Electronic sports, better known as Esports, have skyrocketed in popularity the last few years. Players compete online against anyone in the world — or for the Oxford High School Chargers, any other high school in the state.
“The MHSAA (Mississippi High School Activities Association) was actively looking for ways to involve more students,” said Ryne Bankston, Esports coach at Oxford High School. “They’ve legitimized them. They’ve taken them under their umbrella and really given them the attention and support.”
“It was very exciting for me, and it was kind of surreal,” senior Robbie McCurdy said. “Esports in high schools, you never really hear about it.”
“I was extremely happy, and I was kind of taken away,” senior Cooper Caviness said. “It was an opportunity for me to explore one of my greatest passions.”

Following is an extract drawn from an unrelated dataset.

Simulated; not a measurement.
{"formula": "CaGaO(BO3)", "space_group": "Ccc2", "property": "point defect", "of": {"defect": "interstitial O"}, "method": {"name": "HSE06 supercell at one k-point, with the atoms held where r²SCAN left them after a search in PBEsol, and corrected for its size", "program": "VASP 6.6.1, with our DFT code for the band gap and the permittivities, and pydefect 0.10.1 for the correction"}, "notes": ["Charges from +2 to −2 were calculated, in a supercell of 84 atoms whose images lie 10.2 Å apart. There, at one mean-value k-point, away from Γ, VASP relaxed 16 defect structures with PBEsol, and then, with r²SCAN, the best at each charge that the defect held. A relaxation stops, often at its first step in the second functional, once it is predicted to gain under 4 meV more in the first or 8 meV in the second, and that gain is counted. One that runs out of steps may have up to 50 meV left. The size correction (after Kumagai and Oba) uses a static permittivity of 5.7 to 8.0 by axis.", "Each charge's spin was chosen at a k-point that splits degenerate levels, and in PBEsol unless another came close there, so a higher one may be the true one. Only its likeliest places were calculated, so a lower one may have been missed. Only the nearest neighbours are listed, so longer bonds may be left out.", "The remaining notes are on the crystal's structure and ground state.", "The gap in r²SCAN is typically 20 to 30% too narrow, by our tests."], "caution": "Some of these results are doubtful; see the notes after them.", "values": {"host_band_gap_eV": 5.86, "stable_charges": [1, 0, -2], "further_charges_may_be_stable": true, "transition_levels": [{"charges": "+1/0", "above_valence_band_eV": 1.64, "below_conduction_band_eV": 4.21}, {"charges": "0/-2", "above_valence_band_eV": 3.26, "below_conduction_band_eV": 2.6}]}, "structure": {"cell": {"a": 8.302, "b": 15.485, "c": 5.846}, "sites": [["Ca", "8d", 0.1421, 0.0909, 0], ["Ga", "8d", 0.0178, 0.2941, 0.2731], ["B", "8d", 0.24, 0.3917, 0.5401], ["O", "8d", 0.0368, 0.2288, 0.0182], ["O", "8d", 0.129, 0.0569, 0.5735], ["O", "8d", 0.1528, 0.3701, 0.7333], ["O", "8d", 0.1971, 0.3641, 0.3229]], "relaxed_in": "r²SCAN", "starting_structure": "a measured one from the Crystallography Open Database"}, "ground_state": {"method": "r²SCAN", "program": "our DFT code", "energy_above_hull_meV_per_atom": 10, "magnetic_order": "none"}, "notes_on_the_results": {"notes": ["VASP then ran HSE06 on five of the defect's structures and on the perfect cell, with the atoms held. Those are the states that were stable in r²SCAN or might become so, and the hybrid hasn't tested any other charge. The valence-band top is the perfect cell's highest level, moved by r²SCAN's step from its k-point to the true top, and the gap of 5.9 eV is HSE06's by our DFT code.", "As the Fermi level rises through the gap, the defect's charge goes from +1 to 0, then −2. (+1/0) lies 1.64 eV above the valence-band top and 4.21 eV below the conduction-band bottom. (0/−2) lies 3.26 eV above the valence-band top and 2.60 eV below the conduction-band bottom. It takes more than one electron at once, but there the charge −1 lies 0.06 eV higher, so near that a negative U isn't shown.", "Counting from the valence-band top, the study from r²SCAN's energies, in the same gap, has (+1/0) at 1.57 eV; (0/−1) at 2.97 eV; (−1/−2) at 3.19 eV.", "At a charge of −2, it has 1 B at 1.48 Å and 2 Ga at 2.03 to 2.09 Å, and one O atom has moved 1.0 Å away from it. At a charge of 0, it has 1 B at 1.42 Å and 1 O at 1.49 Å, and one O atom has moved 0.9 Å off its site. At a charge of +1, with one unpaired electron and 96% of the atoms' spin on two O, it has 1 O at 1.34 Å, and one Ga atom has moved 1.0 Å away from it.", "At a charge of +1, HSE06 leaves a force of 1.1 eV/Å, net of any in the perfect cell, on an atom, so that state might gain up to some tenths of an eV by relaxing.", "HSE06 often makes so wide a gap too narrow, by a few tenths of an eV or, in the widest, by over 2 eV, so levels may lie further from one edge or both than is given, and one just inside the true gap may be missed."], "on_the_method": {"known_error": "This sort of defect wasn't checked systematically, but donors' levels deeper than 0.1 eV were 0.3 eV from measured ones on average, and anion vacancies' 0.5 eV."}}, "run_times": {"this_property": ["Our DFT code, r²SCAN single point (28 atoms, 24 k-points): 9 s on 4 vCPUs (Intel Xeon 6975P-C).", "Our DFT code, HSE06 single point with band energies (28 atoms, 24 k-points, bands at 1 k-point): 1.7 min on 16 vCPUs (AMD EPYC).", "Our DFT code, r²SCAN single point with band energies (28 atoms, 48 k-points, bands at 4 k-points): 30 s on 4 vCPUs (AMD EPYC).", "Our DFT code, r²SCAN DFPT Γ-point phonons, permittivity and Born charges with their ground state (28 atoms, 24 k-points, further k-points of its own for the field's response): 82 s on 16 vCPUs (AMD EPYC).", "pydefect, finite-size charge corrections, 20 runs: 2 to 3 s each on 4 vCPUs, summing to 47 s.", "Its runs, timed or not, include those on the perfect crystal, and the semilocal search for the defect's structures."]}}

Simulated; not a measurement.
{"series": "Scattering at Rh(110), with about 8 annealed adsorbed atoms on each nm²", "what_changes": "the element", "about": "These values are gathered from the members' own records, and the series may have further members that aren't given here. A pair of members is compared in the methods that have both. The methods disagree on it if two put it in opposite orders, each by more than any stated margin, and it's otherwise too close to tell if one is within that margin. Signs are counted likewise. A percentage is null where the mean size is within the margin. Agreement between methods doesn't show that they're right.", "quantities": [{"quantity": "drift_lost", "methods_and_checks": ["Plane-wave PAW DFT in the DFT code gave the probabilities with which the face reflects each Bloch state at the Fermi level of a half-infinite crystal into each other one. Boltzmann's equation then gave what that costs a current along the face, with the crystal's own band velocities and one mean free path for all states. Nothing is fitted. Structures were relaxed in r²SCAN (with rVV10 under a sheet), in cells about 1 nm wide, but for steps and ordered layers. A learned potential first relaxed any defects and roughness, and annealed or melted any cover that was laid at random, which may have ordered. All methods share those structures. Faces and their endings were chosen by their geometry, and not by their energies. drift_lost is 0 for a face that keeps every electron's velocity along it, and 1 for a diffuse one, and it passes 1 where electrons are turned back. One minus it is the specularity that gives a thick film the same resistivity under Fuchs' boundary condition on this crystal's own Fermi surface. That isn't the one that the free-electron formula would fit, nor the share that keeps its wavevector. The added resistivity times the thickness is for one such face on a film that is much thicker than the mean free path, and doesn't depend on that path. Both are means over the current's directions in the face, unless one is named. A point defect's cross-section is the rise in drift_lost over the flat bare face's, times the area for each defect. The atoms are frozen. Left out are roughness on scales beyond the cell, any conduction by surface states or by a covering layer itself, collisions while an electron lingers at the face, and a thin film's own quantised bands. This method missed its lab check. The main method differed from 14 measured rises in resistivity of thin single-crystal films, of 6 elemental metals, by a factor of 1.8 on average (all too low), with a guessed roughness or cover and the other face diffuse. In the one magnet it was over fourfold too low. It differed from 12 measured effects of covering or roughening a face by a factor of 2.0 on average, and on differences between one metal's covers did hardly better than predicting none. Nearly all of those measurements are from one laboratory. No compound has a firm check. Earlier calculations of scattering at faces missed too. For adsorbates in eight small cells, a cutoff of 570 eV, a thicker slab and a denser self-consistent mesh each moved drift_lost by at most 1.5%, four times the summed k-points by at most 3% (but one bare face's by 7%), and a deeper and finer relaxation by at most 6%. Cells 1.5 times as wide moved it by at most 3% for four rough faces and by +13% for an oxidised one, and raised four lone adsorbates' cross-sections by 0 to 23%. A smearing of 0.2 eV can itself change a face's reflections. Narrowing it to 0.06 eV, with finer meshes, moved most flat bare faces' drift_lost at one energy by a few per cent or less, the meshes' noise included, but some by about 20%, and CoAl's two (100) faces, which lose very little, about two- and fourfold. On 16 faces with one adsorbed O, the main method's drift_lost at the Fermi level alone differed by a median 1.1%, and at most 6.3%, from its mean over energies at 300 K, which for all but one had a narrower smearing and finer meshes. Without the O, those faces' values differed by a median 1.0%, and at most 8.9%. The O's cross-sections differed by a median 2%, and at most by 2.5 Å², which was 42% of a small one. The only face under a layer that finished this test, CoAl(110) under SiO2, differed by 8.3%. Five more under SiO2, and one with O, didn't finish. A separate search tried 77 flat bare faces, each in its usual wide cell and in its steps' cell, for lower reconstructions with the same atoms. Its starts were six anneals at 800 K on a learned potential, and up to three faces that an adsorbate had moved far from itself, and DFT relaxed the lowest new ones. Each cell was also relaxed again with the program's own escape from saddle points, which the usual relaxations lack. Of those 154 cells, 7 fell by over 20 meV (0.003 to 0.04 J/m²) and stayed flat, and are now given in those forms. That made their drift_lost up to 2.3 times as large, so a lower form that is still missed could matter as much. Three forms that lie 0.003 to 0.01 J/m² under the given ones aren't flat, and so aren't used. Cu(110) lifted one of its eight top rows into a new layer, and on Al3Y(0001) and CuAl(001) two or three neighbouring Al atoms moved about 2 Å. Quantum wave packets, in tight-binding models fitted to DFT, were run on wide unrelaxed films 4 to 10 nm thick, with a lifetime of 15 fs. Their rise over the bulk's resistivity was the following multiple of this model's for the same finite film: 1.07 to 1.4 for rough Cu(111) and Cu(100), 1.4 to 1.6 for rough Rh(111), 1.6 to 2.4 for rough Mo(100), 0.8 to 0.9 for flat Cu(111), 1.2 to 1.3 for flat Rh(111), and 1.6 to 1.9 for flat Mo(100). On flat Cu(100) they gave a rise of 2 to 4%, where this model gives under 0.5%."], "members": [{"member": "flat and bare", "r²SCAN": 0.507, "PBEsol": 0.481, "LAK": 0.523}, {"member": "about 8 O atoms on each nm², laid at random and annealed", "note": "Its two samples' drift_lost differs by 0.08.", "r²SCAN": 0.893, "PBEsol": 0.882, "LAK": 0.905}], "agreement": {"margin": 0.02, "all methods": {"on_each_member's_sign": {"agree": 2, "disagree": 0}, "on_each_pair's_order": {"agree": 1, "disagree": 0}}, "PBEsol against r²SCAN": {"on_each_member's_sign": {"agree": 2, "disagree": 0}, "on_each_pair's_order": {"agree": 1, "disagree": 0}, "mean_difference": -0.0185, "mean_absolute_difference_as_percent_of_the_mean_size": 2.6, "mean_absolute_difference_in_changes_between_members_as_percent_of_their_mean_size": 3.9}, "LAK against r²SCAN": {"on_each_member's_sign": {"agree": 2, "disagree": 0}, "on_each_pair's_order": {"agree": 1, "disagree": 0}, "mean_difference": 0.014, "mean_absolute_difference_as_percent_of_the_mean_size": 2.0, "mean_absolute_difference_in_changes_between_members_as_percent_of_their_mean_size": 1.0}}}]}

The MHSAA is about to begin its second year of state-sanctioned Esports.
Oxford High’s Esports team more than tripled its roster from year one to year two, and they’re ahead of the curve.
They use Play V-S as a host. The largest organized gaming league in the country, Play V-S claims to have a wait list of over 13,000 schools, anxious to launch their own program.
“Our school district is constantly looking to provide opportunities for kids to engage and represent the school in a positive way,” Bankston said. “They recognized that this was one of those, and they’ve been on board.”
It’s not on a field or on a court, but in the computer lab that Oxford High School competes in the newest and fasted growing sport in the state of Mississippi.
They practice at least once a week in school, along with dozens of hours at home.
“It’s more about learning how to deal with situations as they come; more adapting versus being unprepared,” Caviness said.
“As it gets more and more official, more and more people commit, which allows you to have better practices and longer practices,” McCurdy said.
Once a week, the Chargers go to battle against high schools across the state.
“The competition level is insane,” Caviness said. “It takes a very calm person to understand the game and not get tilted.”
“Later that week, we’ll take that game and review it as film and see what we can do better,” McCurdy said.
“The best thing I can do for these kids is try to help them handle the highs and lows of competition,” Bankston said.
As of now, only 18 states allow for sanctioned Esports gaming, but that number continues to grow.
“The amount of people playing video games has gone up,” Caviness said. “The amount of teens playing them every day has gone up because of the fact that it’s more accessible to everyone.”
“Esports will very easily become the biggest sports program at any given high school,” Bankston said.
The Esports season in Mississippi officially began Feb 17. It will run its season through the Mississippi spring sports calendar.